The opportunity to design Vartov (or Alms-House) Square in Copenhagen was won by Hall McKnight in an international design competition held in 2009.
This wedge of space at the heart of the city has persisted for many centuries but had become almost forgotten by the 21st century. The architects took inspiration from the Alms House, the oldest building on the site, and a Hans Christian Anderson story of a woman looking out of a window of a house at children playing.
This story is inscribed on granite blocks on the edge of the square in Danish and English, evoking the past use of the site as a graveyard. It inspired Hall McKnight to use the window pattern of the Alms House to delineate the square, a reflection of the city’s past while creating a durable and elegant future.

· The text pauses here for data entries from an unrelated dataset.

Estimated by a model fitted to DFT

surrogate r2SCAN+rVV10 gives the interface between In(101) and SrMoO4(112) (remark: this method failed a lab check: a work of adhesion's change between two substrates) an interfacial cleavage energy of 0.48 J m⁻².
Estimates for ideal, clean interfaces

ML-r²SCAN+rVV10 run on tetragonal Ca4P2O(001)/rhombohedral YOF(0001) finished: work of interfacial separation = 0.52 J/m²
ML-r²SCAN+rVV10 run on tetragonal K2MgH4(001)/orthorhombic SiS2(010) finished: work of interfacial separation = 0.18 J/m²
ML-r²SCAN+rVV10 run on hexagonal Hf(10-10)/orthorhombic KO(110) (remark: this method failed a lab check: work of separation) finished: work of interfacial separation = 4.62 J/m²
ML-r²SCAN+rVV10 run on tetragonal Mo2B(101)/cubic Al(111) finished: work of interfacial separation = 3.82 J/m²
ML-r²SCAN+rVV10 run on cubic LuPd(110)/cubic TaN(100) finished: work of interfacial separation = 2.01 J/m²
ML-r²SCAN+rVV10 run on orthorhombic FeAs2(001)/hexagonal MoTe2(0001) finished: work of interfacial separation = 0.81 J/m²
ML-r²SCAN+rVV10 run on cubic HfMo2(100)/cubic LaRh2(110) finished: work of interfacial separation = 4.32 J/m²
ML-r²SCAN+rVV10 run on cubic Rh(111)/tetragonal CuInS2(101) (remark: this method failed a lab check: work of separation) finished: work of interfacial separation = 2.2 J/m²
ML-r²SCAN+rVV10 run on hexagonal Zr2InN(10-10)/tetragonal ThSiO4(110) (remark: this method failed a lab check: work of separation) finished: work of interfacial separation = 1.02 J/m²
ML-r²SCAN+rVV10 run on W(110) [Im-3m]/TiSi2(021) [Cmcm] finished: work of interfacial separation = 4.32 J/m²
ML-r²SCAN+rVV10 run on cubic Ag(100)/orthorhombic Sc2S3(001) (remark: this method failed a lab check: work of separation) finished: work of interfacial separation = 0.91 J/m²
ML-r²SCAN+rVV10 run on hexagonal Hf5Si3(10-11)/cubic Cu(100) finished: work of interfacial separation = 3.37 J/m²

Surrogate-model predictions

- Im-3m Nb(110) on I4/mmm Y2BiO2(001): ML-predicted r²SCAN+rVV10 work of interfacial separation 2.95 J m-2
- cubic TiRu(110)/CrB-type NiB(010): ML-predicted r²SCAN+rVV10 work of interfacial separation 4.34 J m-2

Surrogate-model predictions

## 4H-SiC, sulfur at a carbon site beside hafnium on the carbon site
estimated HSE06 results
remark: shallow levels aren't counted
energy of the +4/+3 transition below the conduction band bottom: 3.07 eV

## wurtzite GaN, interstitial Cu beside Be replacing a Ga atom
ML-predicted HSE06 results
remark: shallow levels aren't counted
ε(+1/0) measured down from the conduction band edge: 1.86 eV

## cubic BN, Sn_B substitution next to W in place of one B atom
ML-estimated HSE06 results
remark: shallow levels aren't counted
CBM-referenced depth of ε(+1/0): 1.69 eV

## alpha-quartz SiO2 (P3221), Ca_Si-Sn_Si complex
ML-HSE06 results
remark: shallow levels aren't counted
0/-1 thermodynamic level below the CBM: 4.94 eV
Surrogate-model predictions

According to surrogate r2SCAN, Al_i, q = +3 in ZnTe (F-43m) (zinc-blende) has a migration enthalpy of 1.13 eV. According to ML-predicted HSE06, S substituting for O paired with Sr on the Hf site in HfO2 (Pca21) (remark: shallow levels aren't counted) has a ε(-3/-4) − E_V of 6.06 eV. According to ML-predicted HSE06, a complex of a Ti atom occupying a Si site and an extra, interstitial Li atom in β-Si3N4 (P63/m) (remark: shallow levels aren't counted) has a transition level for -1/-2 relative to the VBM of 5.44 eV. At the estimated HSE06 level, the Ca_Al-In_Al complex in wurtzite AlN (P63mc) shows a binding energy (positive if they attract) (Ca_Al(+1) + In_Al(0) → Ca_Al–In_Al(+1)) of -0.02 eV. According to ML-HSE06, a single Fe atom replacing Zn with one Y atom in place of a host Zn atom as its nearest neighbour in zinc-blende ZnSe has a binding energy (attraction positive) for Fe_Zn(0) + Y_Zn(+1) → Fe_Zn–Y_Zn(+1) of 0.14 eV. According to surrogate r2SCAN, Co atom at an interstitial site [0] in InGaAs2 (P-4m2) (ordered zinc-blende) has a migration barrier of 0.29 eV. According to ML-HSE06, Ca on Al's site next to Sn on Al's site in α-Al2O3 (R-3c) has a fixed-charge binding energy for Ca_Al(0) + Sn_Al(+1) → Ca_Al–Sn_Al(+1) of 0.29 eV. At the ML-predicted HSE06 level, the Cl_C-Fe_i pair in 4H-SiC (remark: shallow levels aren't counted) shows a (+3/+2) level measured from the valence band maximum of 1.43 eV. According to ML-predicted HSE06, Sr(i) in charge state +2 in zinc-blende CdTe has a migration barrier of 1.05 eV. At the estimated HSE06 level, a complex of Re replacing a Mo atom and Si in place of one S atom in 2H-MoS2 (P63/mmc) (remark: shallow levels aren't counted) shows a thermodynamic charge transition level (0/-1) from the valence band of 0.89 eV. According to estimated r2SCAN, the 0 state of mobile interstitial Ag in SiGe (ordered zinc-blende) has a rate-limiting migration barrier of 0.47 eV. According to ML-predicted HSE06, F substituting for O paired with a Ga interstitial in beta-Ga2O3 (remark: shallow levels aren't counted) has a +4/+2 level relative to the VBM of 3.04 eV.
Estimates for ideal, clean interfaces

estimated r2SCAN+rVV10 run on NbB(001) [Cmcm]/AuSn(0001) [P63/mmc] finished: work of separation = 2.75 J/m²
estimated r2SCAN+rVV10 run on Ni(110) [Fm-3m]/NiAs(10-11) [P63/mmc] finished: work of separation = 3.86 J/m²
estimated r2SCAN+rVV10 run on InP(100) [F-43m]/BaZrO3(110) [Pm-3m] finished: work of separation = 0.73 J/m²
estimated r2SCAN+rVV10 run on Pnma PtSi(100) on P4/mmm CoPt(100) finished: work of separation = 3.76 J/m²
estimated r2SCAN+rVV10 run on NbIr(110) [P4/mmm]/TiW(100) [Fd-3m] [bcc (100)] finished: work of separation = 4.81 J/m²
estimated r2SCAN+rVV10 run on PbCl2(001) [Pnma]/PbSe(111) [Fm-3m] finished: work of separation = 0.34 J/m²
estimated r2SCAN+rVV10 run on Fm-3m BaTe(100) on P42/nmc HfO2(100) finished: work of separation = 0.58 J/m²
estimated r2SCAN+rVV10 run on Lu(0001) [P63/mmc]/YPd3(100) [Pm-3m] finished: work of separation = 4.5 J/m²
estimated r2SCAN+rVV10 run on ScBO3(10-14) [R-3c]/CaMgC2O6(10-14) [R-3] finished: work of separation = 1.75 J/m²
estimated r2SCAN+rVV10 run on Ti(0001) coating on PdCoO2(01−12) (remark: this method has passed no lab check, and failed one on pairs that react) finished: work of separation = 4.93 J/m²
estimated r2SCAN+rVV10 run on Y(0001) on GaN(11−20) (wurtzite structure) (remark: this method failed its lab check) finished: work of separation = 2.86 J/m²
estimated r2SCAN+rVV10 run on Zr2Si(001) [I4/mcm]/BaS(100) [Fm-3m] (remark: this method failed a lab check: work of separation) finished: work of separation = 1.26 J/m²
Estimates for ideal, clean interfaces

Calculations on a Na (110) [Im3̄m]/YAlO₃ (001) [Pnma] stack with ML-estimated r²SCAN+rVV10 (remark: this method failed a lab check: work of separation) yield an interfacial work of separation of 0.61 J m⁻².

This carefully considered hard-landscaped public space comprises a mix of reclaimed granite cobbles, with soft rounded profiles, smooth new granite block paving and granite blocks with concealed LED lighting that act as seats. This palette of materials continues the hard landscaping of the neighbouring Alms House courtyard in a new form. The design is subtlety varied. With the first three rows of ‘windows’ there is a direct reflection in the smooth coursed reclaimed granite; from row four onwards this relationship switches over and the ‘windows’ continue until the square tapers out. Streets crossing the square are a common surface but are discreetly articulated.
The architect-designed lampposts are painted a warm grey except in the Cherry Grove, set in compressed hogging, where they are stainless steel. The light in this area is also whiter to illuminate the trees at night.
As can be expected in Copenhagen bicycle provision is excellent with a granite paved cycle lane that continues through the site and down to the harbour side, and ample bicycle stands.
The architects hope that this this cost-effective extension of the public realm of Copenhagen will age gracefully and just become part of the fabric of the city.